A lesson about the Olympics, in which the kids mimed different sports as I called them out, ended abruptly, in insurmountable giggles, as all thirty members of 2b lay across the lids of their desks, frantically ‘swimming.’ A drawing of a dragon spiralling across the white-board could prompt a collective and strangely synchronised ‘Aaaah!’ of approval.
Children, I discovered, are frequently hilarious, but in a report released in January in the UK, Ofsted accused teachers of tedium. As we have discussed in previous blog posts, one way for teachers to make lessons outclass leisure is by incorporating online activities and games.

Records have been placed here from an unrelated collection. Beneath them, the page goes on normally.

| crystal | space group | theory | result |
|---|---|---|---|
| Al3 Co4 Cu1 | R-3m | r²SCAN | density of states N(E) averaged over approximately EF ± 0.2 eV 0.557 states/eV per atom |
| Mg2 Mn1 Sc2 | I4/mmm | PET-OMat-S (machine-learned potential) | shear modulus (VRH average) 26.88 GPa; isotropic Young's modulus in the Voigt–Reuss–Hill (VRH) scheme 67.90 GPa; C11 96.45 GPa; C12 35.80 GPa; C13 36.74 GPa; C33 47.30 GPa |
[PBE0] potassium tantalate (KTaO₃) in Pm-3m, no. 221: highest Γ phonon frequency (with NAC) = 808 cm-1
[r²SCAN] rock-salt niobium carbide in Fm-3m, no. 225 (remark: the same as without the splitting, since it is a metal in r²SCAN): highest Γ phonon frequency (with NAC) = 511 cm-1
[B3LYP] tungsten oxytetrachloride (WOCl₄) in I4, no. 79 (remark: it relaxed far from the starting structure): highest Γ phonon frequency (with NAC) = 934 cm-1
[HSE06+D3] monoclinic cupric oxide: highest Γ phonon frequency (with NAC) = 682 cm-1
[revPBE] chalcopyrite silver gallium sulfide in I-42d, no. 122: highest Γ phonon frequency (with NAC) = 357 cm-1
[r2SCAN+rVV10] platinum diselenide (PtSe₂) in P-3m1, no. 164 (remark: the same as without the splitting, since it is a metal in r²SCAN+rVV10): highest Γ phonon frequency (with NAC) = 228 cm-1
[PBE+D3] β-Bi₂Mo₂O₉ (remark: D3 may have made this false): highest Γ phonon frequency (with NAC) = 901 cm-1
[vdW-DF2] WTe2 in Pmn21 (remark: the same as without the splitting, since it is a metal in vdW-DF2): highest Γ phonon frequency (with NAC) = 210 cm-1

Simulation summary

orthorhombic Sc6Ir2In [Immm], 193Ir Mössbauer effect by r2SCAN → mean isomer shift against Ir metal 2.44 mm/s
tetragonal Ba2Pd3AgGa4 [P-4m2] by r2SCAN → volume 21.7 Å³/atom
tetragonal K2ReCl5F [I4mm] by r2SCAN+rVV10 shifted to the HSE06 gap → onset of direct absorption at 1 per μm 3.38 eV, calculated onset above band gap 0.50 eV, onset of direct absorption at 10 per μm 3.41 eV, direct absorption at 589 nm 0.00 per μm, efficiency of an ideal solar cell 0.5 μm thick by direct absorption 1.3 %
trigonal PbPa2Se6 [P-31m] by r2SCAN+rVV10 → mean Bader basin volume (Pb) 26.7 Å³, mean Bader basin volume (Pa) 20.1 Å³, mean Bader basin volume (Se) 35.5 Å³
tetragonal SrPdPtGe2 [P4/nmm] by r2SCAN → interband ε2 (3 eV) 5.4, interband ε2 (5 eV) 5.8
monoclinic K3PmAc2S6 [C2/m] by r2SCAN+rVV10 shifted to the HSE06 gap → refractive index at long wavelengths 2.10, electronic permittivity 4.43, refractive index at 589 nm 2.20, birefringence at long wavelengths 0.103, birefringence at 589 nm 0.126, Abbe number 16
orthorhombic La2Si4CN6 [Pnma] by r2SCAN with spin–orbit coupling → valence spin splitting 0.00 meV, valence spin splitting coefficient α 0.00 eV Å, conduction spin splitting 0.00 meV, conduction spin splitting coefficient α 0.00 eV Å
monoclinic NaLiGe2F6 [C2/c] by r2SCAN → mean Bader basin volume (Na) 8.9 Å³, mean Bader basin volume (Li) 3.1 Å³, mean Bader basin volume (Ge) 20.9 Å³, mean Bader basin volume (F) 17.2 Å³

DFT results

Q: What does r²SCAN give for a neutral missing Cu atom in CuThPO (R-3m) (Cu-rich)?
A: The defect formation enthalpy ΔHf is 1.36 eV.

Calculated properties

r2SCAN+rVV10 gives GeBr2F2 (C2/c) an energy of formation of -1.60 eV per atom.

r2SCAN+rVV10 predicts that zinc tungstate (P2/c) has an energy of formation of -2.19 eV per atom. In experiments on it, the formation enthalpy is -294.6 kcal/mol, or -2.129 eV/atom (sanmartinite, 298 K).

r2SCAN predicts that Zr3B4 (Immm) has an energy of formation of -0.87 eV per atom.

r2SCAN+rVV10 predicts that Ti2Zr3Ge3 (P63/mcm) has an energy of formation of -0.90 eV per atom.

r2SCAN gives Ga3AgAs2Se2 (P-4m2) an energy of formation of -0.48 eV per atom.

r2SCAN+rVV10 predicts that CdK2GeS4 (I-42m) has an energy of formation of -1.04 eV per atom.

r2SCAN+rVV10 gives InSb3Se6 (P21/m) an energy of formation of -0.38 eV per atom.

HSE06 gives RbNTeO3F4 (P-1) an energy of formation of -1.59 eV per atom.

r2SCAN+rVV10 predicts that Ba3TaSb3O (Pnma) has an energy of formation of -1.47 eV per atom.

HSE06 predicts that CdMg4S5 (I-4m2) has an energy of formation of -1.41 eV per atom.

r2SCAN predicts that L12 Cu3Au (Pm-3m) has an energy of formation of -0.04 eV per atom. In the lab, it shows a formation enthalpy of -29 kJ/mol (320 K).

r2SCAN+rVV10 gives Ga2SiS (I-42d) an energy of formation of -0.33 eV per atom.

Simulation summary

When Mg3Si4(BF4)6F16 (P-3, No. 147) (gap: G0W0, wavelength: 150, thickness: 500) is calculated with an independent-particle absorption spectrum (r2SCAN, shifted to G0W0's gap), the calculated blueshift of the optical absorption onset from the electronic band gap is 0.33 eV, the refractive index at 150 nm is 1.30 and the birefringence at 150 nm is 0.002.
When monoclinic Y2O3 (C2/m) (gap: HSE06, wavelength: 420, thickness: 500) is calculated with an independent-particle absorption spectrum (r2SCAN, shifted to HSE06's gap), the calculated blueshift of the optical absorption onset from the electronic band gap is 0.35 eV, the refractive index at 420 nm is 2.01 and the birefringence at 420 nm is 0.044. Experimentally, Y2O3 (C2/m) has a refractive index of 1.97 (B, at 589 nm).
When Li3Mo4O5N3 (C2/m, No. 12) (gap: HSE06, wavelength: 589, thickness: 500) is calculated with an independent-particle absorption spectrum (r2SCAN, shifted to HSE06's gap), the calculated blueshift of the optical absorption onset from the electronic band gap is 0.80 eV, the refractive index at 589 nm is 3.60 and the birefringence at 589 nm is 1.693.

First-principles data

With HSE06, we obtain for Cd4MgSeTe4 (I-4m2) a volume per atom of 34 Å³ per atom.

Simulation summary

r2SCAN+rVV10 run on NbSnS2Se2 in P-6m2, #187, at 6 GPa finished: density of states at the Fermi level = 0.421 states/eV per atom
LDA run on HfSeTe in P3m1, #156, at 2 GPa finished: density of states at the Fermi level = 0.283 states/eV per atom, mean Fermi velocity = 4.447 10⁵ m/s
r2SCAN run on Cr2AsBr in P3m1, at 4 GPa finished: density of states at the Fermi level = 0.431 states/eV per atom, mean Fermi velocity = 3.456 10⁵ m/s, spin polarisation near the Fermi level = 6.92 %, largest spin moment on one atom = 3.049 μB
optB88-vdW run on C15 TiCo2 in Fd-3m, +3% uniaxial strain along [001], other dimensions held finished: density of states at the Fermi level = 1.497 states/eV per atom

DFT results

r2SCAN meta-GGA predicts that Sn3In4O12 (P1, triclinic) has an elastic constant (C11) of 271 GPa, an elastic constant (C12) of 153 GPa, an elastic constant (C13) of 149 GPa, an elastic constant (C22) of 259 GPa, an elastic constant (C23) of 126 GPa and an elastic constant (C33) of 251 GPa.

formula & method & remark & result \\
\hline
Ni-for-S substitution in a freestanding 2H-phase MoS₂ monolayer & rev-vdW-DF2 & a lower bound, as the guest's own compounds aren't counted; not checked against measurements & defect formation energy in the neutral charge state, Mo-rich limit, bulk fcc Ni as the Ni reservoir 1.98 eV; defect formation energy in the neutral charge state, S-rich limit, bulk fcc Ni as the Ni reservoir 3.32 eV \\
N on Se's site beside a vacancy of Se across the layer in free-standing monolayer 2H-MoSe2 & r2SCAN+rVV10 & a lower bound, as the guest's own compounds aren't counted; not checked against measurements & formation energy of the neutral defect under Mo-rich conditions, with μ_N referenced to N₂ gas 1.20 eV; formation energy of the neutral defect under Se-rich conditions, with μ_N referenced to N₂ gas 3.25 eV \\
S-substitutional Cl in freestanding ML 1T-HfS₂ & rev-vdW-DF2 & depends on the cell's size; a lower bound, as the guest's own compounds aren't counted; not checked against measurements & formation energy of the neutral defect under Hf-rich conditions, with μ_Cl referenced to Cl₂ gas -2.70 eV; formation energy of the neutral defect under S-rich conditions, with μ_Cl referenced to Cl₂ gas -0.35 eV \\
copper ad-atom on a free-standing single sheet of hexagonal BN & rev-vdW-DF2 & not checked against measurements & E_f(q = 0), μ_Cu = μ(fcc Cu) 3.23 eV \\
Ge on W's site in free-standing monolayer 2H-WS2 & rev-vdW-DF2 & not checked against measurements & formation energy when neutral (from diamond-structure Ge and bcc W) 5.16 eV \\
P at the S site of monolayer GeS in its puckered, phosphorene-type phase (free-standing) & rev-vdW-DF2 & not checked against measurements & formation energy when neutral (from black P and α-S) 1.68 eV \\
free-standing SnO monolayer with C at the O site & DFT-HSE06 & a lower bound, as the guest's own compounds aren't counted; not checked against measurements & ΔHf of the neutral defect, Sn-rich, C referenced to graphite 4.51 eV; ΔHf of the neutral defect, O-rich, C referenced to graphite 6.86 eV \\
iron atom replacing tungsten next to a missing selenium atom in a free-standing 2H-WSe₂ monolayer & DFT-HSE06 & a hybrid suits the metal reservoir poorly; a lower bound, as the guest's own compounds aren't counted; not checked against measurements & neutral dopant formation energy in W-rich conditions with bcc Fe as the dopant reference 3.72 eV; neutral dopant formation energy in Se-rich conditions with bcc Fe as the dopant reference 2.74 eV \\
Computed values

When tetragonal CaCs<sub>2</sub>H<sub>2</sub>F<sub>2</sub> in I4/mmm is calculated with r2SCAN+rVV10, the formation energy from the elements is -2.0 eV per atom.

We ran r²SCAN on cubic SnPtMg in F-43m and found that its formation energy from the elements is -0.7 eV per atom.

We ran r2SCAN+rVV10 on monoclinic ScCuS<sub>2</sub> in P2/m and found that its formation energy from the elements is -1.5 eV per atom.

When hexagonal Cu<sub>4</sub>PdEu in P-6m2 is calculated with r²SCAN, the formation energy from the elements is -0.2 eV per atom.

When monoclinic Bi<sub>5</sub>NbO<sub>16</sub>As<sub>2</sub> in P2 is calculated with r2SCAN+rVV10, the formation energy from the elements is -1.6 eV per atom.

When monoclinic MgYI<sub>5</sub> in P2/m is calculated with r2SCAN+rVV10, the formation energy from the elements is -1.4 eV per atom.

When orthorhombic TaAgS<sub>3</sub> in Cmcm is calculated with r²SCAN, the formation energy from the elements is -0.8 eV per atom.

When monoclinic CoBaLiGe in P2<sub>1</sub>/m is calculated with GGA-PBE, the formation energy from the elements is -0.3 eV per atom.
{"formula": "Ba2Se3", "sg": "I41md", "xc": "r2SCAN+rVV10", "G [GPa]": 17.3, "modulus of elasticity in tension [GPa]": 44.6, "Poisson's ratio (μ)": 0.29, "D_calc [g/cc]": 5.36, "bulk modulus [GPa]": 34.6, "A_U": 0.60}
{"formula": "ordered Sr0.25Ca0.75", "sg": "C2/m", "xc": "r2SCAN", "G [GPa]": 7.2, "modulus of elasticity in tension [GPa]": 18.9, "Poisson's ratio (μ)": 0.30, "D_calc [g/cc]": 1.86, "bulk modulus [GPa]": 15.9, "A_U": 3.5}
{"formula": "Pd3Ge", "sg": "Pm-3m", "xc": "r2SCAN", "G [GPa]": 55.2, "modulus of elasticity in tension [GPa]": 150, "Poisson's ratio (μ)": 0.36, "D_calc [g/cc]": 11, "bulk modulus [GPa]": 178, "A_U": 0.57}
{"formula": "MgCo2Al", "sg": "P4/mmm", "xc": "r2SCAN", "G [GPa]": 82.5, "modulus of elasticity in tension [GPa]": 190, "Poisson's ratio (μ)": 0.15, "D_calc [g/cc]": 5.41, "bulk modulus [GPa]": 90.7, "A_U": 0.51}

Y2Ti2O7 (Cmc21) / r2SCAN / bulk modulus B0 158 GPa [measured: Y2Ti2O7 (Fd-3m): bulk modulus 204 GPa (high-pressure X-ray diffraction)]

Compound; System; Theory; Remark; Quadrupole coupling C_Q of ⁷¹Ga [MHz]
amorphous InGaZnO4 (cooled at 3 K/ps); "Ga atom (bonded to 4 O; 3.12 Å from the defect) at an O vacancy holding one H (charge +1; as H on metal; the missing O was bonded to 2 In and 1 Zn; nearest metals Zn at 2.1 Å, In at 2.1 Å, In at 2.1 Å, Ga at 3.0 Å and Zn at 3.5 Å)"; HSE06 on r2SCAN geometries; "such values missed their lab check; a learned potential made the glass"; -21.8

keutschite (Cu₂AgAsS₄), conduction electrons; r2SCAN + spin-orbit coupling (remark: The undoped crystal's own electrons and holes change the coefficient by 10 μV/K or more up to 10¹⁸ per cm³ at 600 K and up to 10¹⁹ at 900 K, and the second set's often at heavier doping and lower temperature too. Those values hang on the gap, and on giving electrons and holes the same relaxation time. r2SCAN usually makes a gap too narrow. HSE06 gives these bands a gap of 1.21 eV); thermoelectric power (TEP) at room temperature with doping of 1e+18 per cubic centimetre -280 uV/K; thermoelectric power (TEP) at room temperature with doping of 1e+19 per cubic centimetre -161 uV/K; thermoelectric power (TEP) at room temperature with doping of 1e+20 per cubic centimetre -104 uV/K; thermoelectric power (TEP) at room temperature with doping of 1e+21 per cubic centimetre -41 uV/K
trigonal GaBaGeH in P3m1; DFT (r2SCAN); square of the largest thickness-shear coupling factor k 0.9 %; max. e31,f (clamped film) 0.50 C/m2; maximum thin-film energy harvesting figure of merit 1.5 GPa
Q: What does GGA-PBEsol give for $\mathrm{Mg_{Rh}}^{×}$ in hexagonal Mg$_2$RhAl$_3$ in P6$_3$/mmc (36-atom cell)?
A: The electronic DOS in a window of about ±0.4 eV centered on the Fermi energy is 0.358 states/eV per atom.

Task: estimate the BEEF-vdW result for tetragonal Au$_6$Cu in I4/mmm (remark: doubtful: the cells may differ in a second way, such as a distortion that only some of them made, so their differences needn't come from the stated change).
Answer: electronic DOS in a window of about ±0.4 eV centered on the Fermi energy 0.291 states/eV per atom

## MgO6Si2Zn (R3), ε = -3.6% along [11-20], all other strain components zero
HSE06 results
calculated E_gap: 7.0 eV

## 2H-tungsten diselenide
LDA (VWN) results
calculated E_gap: 0.9 eV
expt.: band gap 1.2 eV (2H)

## Mo3S12W (Pm)
HSE06@PBE results
calculated E_gap: 1.6 eV

## Zr3Ge3N8 (R3)
r²SCAN results
calculated E_gap: 1.5 eV

## trigonal LN
GLLB-SC results
calculated E_gap: 6.0 eV
expt.: band gap 4.19 eV (ultraviolet reflectivity)

## orthorhombic CaCl2 (Pnnm), +2% biaxial strain in the (100) plane
GW (G0W0@PBEsol) results
calculated E_gap: 8.2 eV
expt.: unstrained CaCl2 (Pnnm): band gap 10.5 eV (single crystal, XPS and quantum yield)

## BaCaTi2O6 (Pmm2)
PBEsol results
calculated E_gap: 2.1 eV

## CaO6PbTiZr (Amm2)
PBEsol results
calculated E_gap: 2.6 eV

## LaYO3 (P-3m1)
PBE0@PBE results
calculated E_gap: 6.5 eV

## MoS4W, free-standing 2D crystal, in-plane uniaxial ε = -1.5%, ⊥ shortest lattice translation
LDA results
calculated E_gap: 1.8 eV

## B5GaN5P (P3m1)
PBE results
calculated E_gap: 0.0 eV

## I2O5 (P21/c), +3% biaxial strain in the (010) plane, other dimensions held
HSE06@PBE results
calculated E_gap: 4.0 eV

## GeMg2O6Si (R3)
HSE06@PBE results
calculated E_gap: 6.5 eV

## cubic perovskite YAlO3 (Pm-3m)
PBE+rVV10L results
calculated E_gap: 2.8 eV

## HfZr2TiO8 (Pm)
PBE results
calculated E_gap: 3.1 eV

## AlBiO6Sc2 (R3)
PBEsol results
calculated E_gap: 2.5 eV

## orthorhombic zinc germanium nitride
LDA results
calculated E_gap: 2.2 eV
expt.: band gap 3.3 eV (orthorhombic)

## AgAuSn8 (C222)
r²SCAN results
calculated E_gap: 0.0 eV

## Ge2O6SnTi (P4mm)
PBEsol results
calculated E_gap: 1.1 eV

## YbGePI (R3m)
r²SCAN+rVV10 results
remark: 4f levels left out
calculated E_gap: 1.0 eV

## Ba2O6SnTi (Amm2), +1.5% uniaxial deformation along [001]
GW (G0W0@PBE) results
calculated E_gap: 3.8 eV

## Cd4HfO8Sn (P2/m), external pressure of 7.5 GPa
HSE06@PBE results
calculated E_gap: 2.6 eV

## As2Se3 (arsenic selenide), free-standing 2D crystal
HSE06+D3(BJ) results
calculated E_gap: 1.3 eV

## BaNaP6 (Cm), [001]–[010] shear strain: +2.25%
LDA results
calculated E_gap: 0.0 eV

Most commentators now recognise the value of digital tools in facilitating learning, and research shows that kids are engrossed by games and the internet. However, in a recently-published white paper, the Software Information Industry Association (SIIA) advises principals and teachers to introduce digital tools and new technologies carefully, to ensure that pupils don’t switch off. Lee Wilson emphasises key issues related specifically to the implementation of games in an school context, in order to help educators escape the potential pitfalls of play. He notes, for example, that ‘advocates for EduGames need to earn the trust of IT early in the process, or the project can be shut down before it even begins,’ that students ‘won’t easily tolerate poor design’ and that teachers ‘are the lynchpins of success.’ ‘Get the right teachers on board,’ advises Wilson, stating that: ‘ideally you want people who are leaders – politically, technically, and pedagogically.’
Wilson’s tips are a useful reminder that in order to utilise the power of play for good (as we at Online like to do) rather than evil, teachers need to lesson-plan ahead. Educators need to take extra-special care of the children of the (digital) revolution.